The sustainable management of natural resources (SNMR) is increasingly dependent upon the collaborative engagement of multiple stakeholders. Within Wales, the Wellbeing for Future Generations Act (2015), the Environment Act (2016) and the Natural Resource Policy (NRP) (2017) are central to guiding such a collaborative approach. Both Acts and the NRP prioritise multi-stakeholder engagement as a central organizing principle for the sustainable governance of the natural resource base of Wales at a local as well as the national level. The active engagement of a full range of public, private and third sector organisations, but also individual local residents, supports the building of resourceful and resilient communities across both urban and rural settings. A collaborative and place-based approach to natural resource management is capable of producing multiple cross-cutting benefits. This includes, for example, fostering enterprising forms of green growth and employment, enhancing health and wellbeing, facilitating alternative forms of outdoor learning, protecting against environmental risk, tackling poverty and inequality, and safeguarding communities through the nurturing of greater food, water and energy security. Realizing these returns is, however, far from straight forward and by no means guaranteed.

This PhD project investigates the ways in which collaborative practices of natural resource planning, management and ownership are currently being pursued in Wales and with what effect. It specifically aims to:

  • Understand how a sense of (shared) ownership towards the surrounding natural environment can develop and influence the creation of formal and informal SMNR practices and initiatives; and how that ultimately contributes to the development of sustainable, resilient and resourceful communities;
  • Investigate what drivers and barriers affect an inclusive and meaningful engagement of stakeholders (especially disempowered groups) in the envisioning, creation and long-term support of such place-based initiatives;
  • Develop policy recommendations to directly inform future strategies of the Welsh Government (a co-funder of this studentship) and other Institutions to better support existing SMNR practices as well as the wider governance of natural resource planning and management in Wales.

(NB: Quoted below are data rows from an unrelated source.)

Estimates, from a fitted model

# ML-estimated band-gap energy [eV]
Li2.4K0.6N | 1.76
In2Cu0.75Tl0.25AgSe4 | 1.04
Br6NaRb2Yb | 3.13
LuNbTe4 | 0.44
CrK2Se4 | 1.16
EuHgMoSe4 | 1.36
Cu2S4SbTl (space group I-42m, no. 121) | 1.12
BaLa2NiO5 (space group Immm) | 2.36
Ag0.85Na0.15AlTe2 | 2.03
BiNi0.1Ag0.9OS | 1.43
ClInSb2Se4 | 1.37
Ba3P3N7 | 4.09
CuGd2O4Rb (space group Cmcm, no. 63) | 3.23
CdSc2S3.1Se0.9 | 2.09
BiHoO8V2 | 2.64
CaCe2Se4 | 1.86
Cu2PdSe8 | 0.88
Dy2MnO5Sr | 2.86
Cs2Cd0.2Hg5.8S7 | 1.64
CoSr0.3Ca0.7PdF6 | 3.20
Sn0.57Mo0.43S2 | 1.17
O3Ag2S0.85Se0.15 | 3.05
IrSi3As2.96P0.04 | 1.25
CuY0.95In0.05Se2 | 1.76
EuGa2SbTe3S3 | 1.29
PtSc2Se4 | 0.77
GeMnO6Sc2 | 3.49
SnHfSe2.9S0.1 (space group Pnma, no. 62) | 1.00
AuC2I3O6Se | 1.87
Ba0.74Sr1.26ZnWO6 | 3.60
Zn0.75In0.25Sb | 0.47
Br8Ta3 | 0.72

Fundamental to this research is the building of relationships of trust as well as the creation of safe spaces for learning and reflection, with institutional and non-institutional actors. This project’s co-productive and transdisciplinary nature built on a close collaboration of the academic team with both institutional actors, such as the Welsh Government and Natural Resource Wales, as well as with non-institutional ones, including community, public, private and third sector organisations. Therefore, the expected impact of this project are the following:

  • Increased capacity at the policy-making level to understand and engage with inclusive and meaningful collaborative SMNR practices, therefore strengthening government’s enabling role in supporting such initiatives;
  • Increased capacity and opportunities for normally disempowered actors and communities to participate in the discussion around, and the establishment of SMNR practices, in a way that serve their own vision of ‘human-ecological’ well-being;
  • Increased capacity for university and non-academic (farmers, community groups, third-sector organisations) partnerships to further collaborate and co-produce evidence to inform political debates about SMNR processes and outcomes. This also encourages a more transdisciplinary approach to research, valuing and drawing on multiple knowledge, practice and expertise systems.